Detroit Free Press
Monday, December 6, 2010
Macomb County to streamline making of concealed pistol licenses
By CHRISTINA HALL
Free Press Staff Writer
The days of tearing, trimming, pasting and laminating by hand concealed pistol licenses will come to an end in Macomb County.
Clerk/Register of Deeds Carmella Sabaugh got the go-ahead from commissioners to spend about $8,000 initially then $6,000 annually for the IDentiphoto system to streamline the permit-creating process.
Her office is to have 78 employees next year and anticipates processing 10,000 CPL applications -- more than four times as many as her staff of 98 processed in 2007.

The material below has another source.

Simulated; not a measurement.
{"formula": "RbKOsF6", "space_group": "P312", "property": "relaxed structure and formation energy", "method": {"name": "r²SCAN", "program": "our DFT code", "known_error": "On oxides and halides in our tests, it missed measured formation enthalpies by 0.07 eV per atom and volumes by 1% on average. Its competing phases and elements may have used any of our builds. Put on one zero, their energies agreed within 0.13 meV per atom in nine of ten, but about one magnetic run in fifty ended in another state."}, "notes": ["A learned potential took the relaxation's first steps, and DFT finished it. No distortion of lower symmetry was looked for, except any that an order of spins or orbitals brings, so the crystal may be unstable against one.", "The values with spin–orbit coupling rest on a further run, with no atom moved and the spins started along c. All the others leave it out. In our tests on six compounds, our DFT code and VASP differed by 0.01 eV per atom on average in the coupling's effect on the formation energy.", "The hull is built from a list of measured and predicted phases of these elements, in the same method. Most of those were relaxed by a learned potential and then loosely by DFT, which in a few left the potential's cell as it was.", "In our tests the cohesive energies of 22 transition metals missed by 0.4 eV per atom on average, and a compound carries its elements' errors in proportion.", "The formation energy is relative to bcc Rb, bcc K, hcp Os and F₂ molecules.", "Our list of phases has no other structure of this formula, so none was compared.", "The magnetic orders were compared without spin–orbit coupling, which is strong on Os, and can change which is lowest.", "r²SCAN can choose the wrong magnetic order, or give one to a crystal that really has none."], "caution": "Some of these results are doubtful; see the notes after them.", "structure": {"cell": {"a": 6.238, "c": 5.433}, "sites": [["Rb", "1a", 0, 0, 0], ["K", "1d", "1/3", "2/3", 0.5], ["Os", "1f", "2/3", "1/3", 0.5], ["F", "6l", 0.4092, 0.0767, 0.7058]], "relaxed_in": "r²SCAN", "before_relaxation": {"source": "a calculated one from the Alexandria database", "space_group": "P312", "cell": {"a": 6.347, "c": 5.389}, "sites": [["Rb", "1a", 0, 0, 0], ["K", "1d", "1/3", "2/3", 0.5], ["Os", "1f", "2/3", "1/3", 0.5], ["F", "6l", 0.409, 0.076, 0.7077]]}}, "values": {"formation_energy_eV_per_atom": -2.467, "energy_above_hull_meV_per_atom": 55, "cohesive_energy_eV_per_atom": 4.13, "band_gap_eV": 0.72, "gap_is_direct": true, "least_direct_gap_eV": 0.72, "density_g_per_cm3": 3.89, "volume_Å3_per_atom": 20.34, "magnetic_order": "ferromagnetic", "kind_of_order_is_decided_in_this_method": false, "net_moment_μB_per_formula_unit": 2.0, "formation_energy_with_spin_orbit_eV_per_atom": -2.481, "band_gap_with_spin_orbit_eV": 0.74, "dimensions_of_bonding": 3, "is_polar": false, "nearest_neighbours_Å": {"Os–F": 1.95, "K–F": 2.61, "Rb–F": 2.84}, "neighbours": {"Rb": "6 F at 2.84 Å [RbF₆ octahedron, angles 78 to 102°]", "K": "6 F at 2.61 Å", "Os": "6 F at 1.95 Å [OsF₆ octahedron]", "F": "1 Os at 1.95 Å, 1 K at 2.61 Å and 1 Rb at 2.84 Å"}, "shortest_distances_of_other_pairs_Å": {"K–Os": 3.6}, "lowest_mixture_of_other_formulas": [{"formula": "K2OsF6", "space_group": "P-3m1", "share_of_atoms": 0.5, "formation_energy_eV_per_atom": -2.518, "structure_is_by_analogy": true}, {"formula": "Rb2OsF6", "space_group": "P-3m1", "share_of_atoms": 0.5, "formation_energy_eV_per_atom": -2.527, "structure_is_by_analogy": true}], "energy_above_that_mixture_meV_per_atom": 55}, "notes_on_the_results": {"notes": ["Another state ties with parallel spins, which are shown by convention.", "The lowest orders that were compared lie within 1 meV per magnetic atom of each other, so in this method the crystal would order only below about 10 K, if at all, unless other pairs of spins couple more strongly.", "The magnetic order is undecided, since the lowest states are too close to rank with confidence.", "A distortion to a lower symmetry strains the crystal by up to 0.7% and shifts atoms by up to 0.04 Å, which is averaged out in the structure that is given. Before that averaging, Os has 6 F (2 at 1.94, 2 at 1.95 and 2 at 1.98 Å).", "The band gap is direct, at M. Both edges of the gap belong to the minority spin.", "Without a U, the gap in r²SCAN of a compound with moments on an open d shell can be several times too narrow.", "By the formula's charges, its Os has four 5d electrons, and in an octahedron spin–orbit coupling usually leaves such an ion with no moment (J = 0). So the real crystal may well have no moments on Os, and no order of them. In our tests K₂OsBr₆ and Ba₂YIrO₆ kept their moments even with the coupling, though both are really non-magnetic (Warzanowski et al., doi:10.1103/PhysRevB.108.125120, 2023; and Hammerath et al., arXiv:1707.06027, 2017)."]}, "run_times": {"relaxation_and_ground_state": ["The learned potential PET-MAD, first guess at the structure, which DFT may not use (9 atoms): 15 s on 4 vCPUs (Intel Xeon).", "Our DFT code, r²SCAN single point, 6 runs (spin-polarised): from 22 s (9 atoms, 80 k-points, light settings) to 83 s (18 atoms, 75 k-points, light settings) on 4 vCPUs (Intel Xeon), summing to 4.4 min.", "Our DFT code, r²SCAN single point (9 atoms, 576 k-points, spin-polarised): 25 s on 16 vCPUs (Intel Xeon).", "Our DFT code, r²SCAN relaxation (9 atoms, 252 k-points, spin-polarised, 6 steps): 49 s on 16 vCPUs (Intel Xeon).", "Our DFT code, r²SCAN single point, 7 runs (light settings): from 15 s (9 atoms, 150 k-points) to 34 s (18 atoms, 32 k-points, spin-polarised) on 4 vCPUs (Intel Xeon), summing to 3.1 min.", "Our DFT code, r²SCAN single point, 8 runs (spin-polarised): from 11 s (18 atoms, 96 k-points, light settings) to 83 s (36 atoms, 96 k-points) on 16 vCPUs, summing to 4.4 min.", "Our DFT code, r²SCAN relaxation, 3 runs (spin-polarised): from 29 s (9 atoms, 96 k-points, 9 steps) to 4.3 min (36 atoms, 36 k-points, 11 steps) on 16 vCPUs (Intel Xeon), summing to 5.2 min.", "Our DFT code, r²SCAN single point with band energies, 2 runs (9 atoms, 216 k-points, spin-polarised): 17 s (bands at 5 k-points) and 32 s (bands at 200 k-points) on 16 vCPUs (Intel Xeon).", "Our DFT code, r²SCAN single point with band energies (9 atoms, 64 k-points, bands at 15 k-points, spin-polarised): 34 s on 4 vCPUs (Intel Xeon).", "Our DFT code, r²SCAN+SOC single point with band energies (9 atoms, 64 k-points, bands at 15 k-points): 27 s on 16 vCPUs (Intel Xeon).", "Together these used 3.8 vCPU-hours."]}}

"We have to look at ways we can minimize some of the cuts by using technology," Sabaugh said. "(The new system) really will save time, and the licenses will be safer."
Currently, employees must print the permits, tear perforations, trim and paste the applicant's passport-style photo and laminate the permit. With more than 700 applications processed monthly, the process can take four or five days per month.
The new concealed pistol licenses will look more like a driver's license. Photos and signatures will be stored electronically and saved with the data printed on the card. The licenses will be harder to tamper with or duplicate, Sabaugh said.
Currently, applicants can bring in their own photo or have one taken at the clerk's office for $15. As part of the new process, the county's Concealed Weapons Licensing Board may consider requiring applicants to have photos taken by the Clerk's Office so they can be electronically stored and printed on the permits.
Wayne County is among a dozen counties in Michigan using the system Macomb plans to use, according to information given to Macomb commissioners, who approved the idea last month.
Oakland County Deputy Clerk Mike Senyko said the county processes CPLs by hand and considered the system Macomb is planning to implement at the beginning of the year.
"We are pleased at this time how we are processing things," he said. "We've looked at it. We're intrigued, but we haven't pulled the trigger yet. We can look at it again."
Senyko said the Oakland staff, like Macomb's, has shrunk about 20% in the last few years to 112 people while the number of CPL applications has grown from nearly 3,700 in 2007 to more than 12,300 projected next year.
Kalamazoo County Clerk/Register of Deeds Tim Snow, who is president of the Michigan Association of County Clerks, said his county is looking at the system Macomb will use.
"That appears to me to be a terrific time saver," he said. "Everyone that I've talked to that has it, loves it."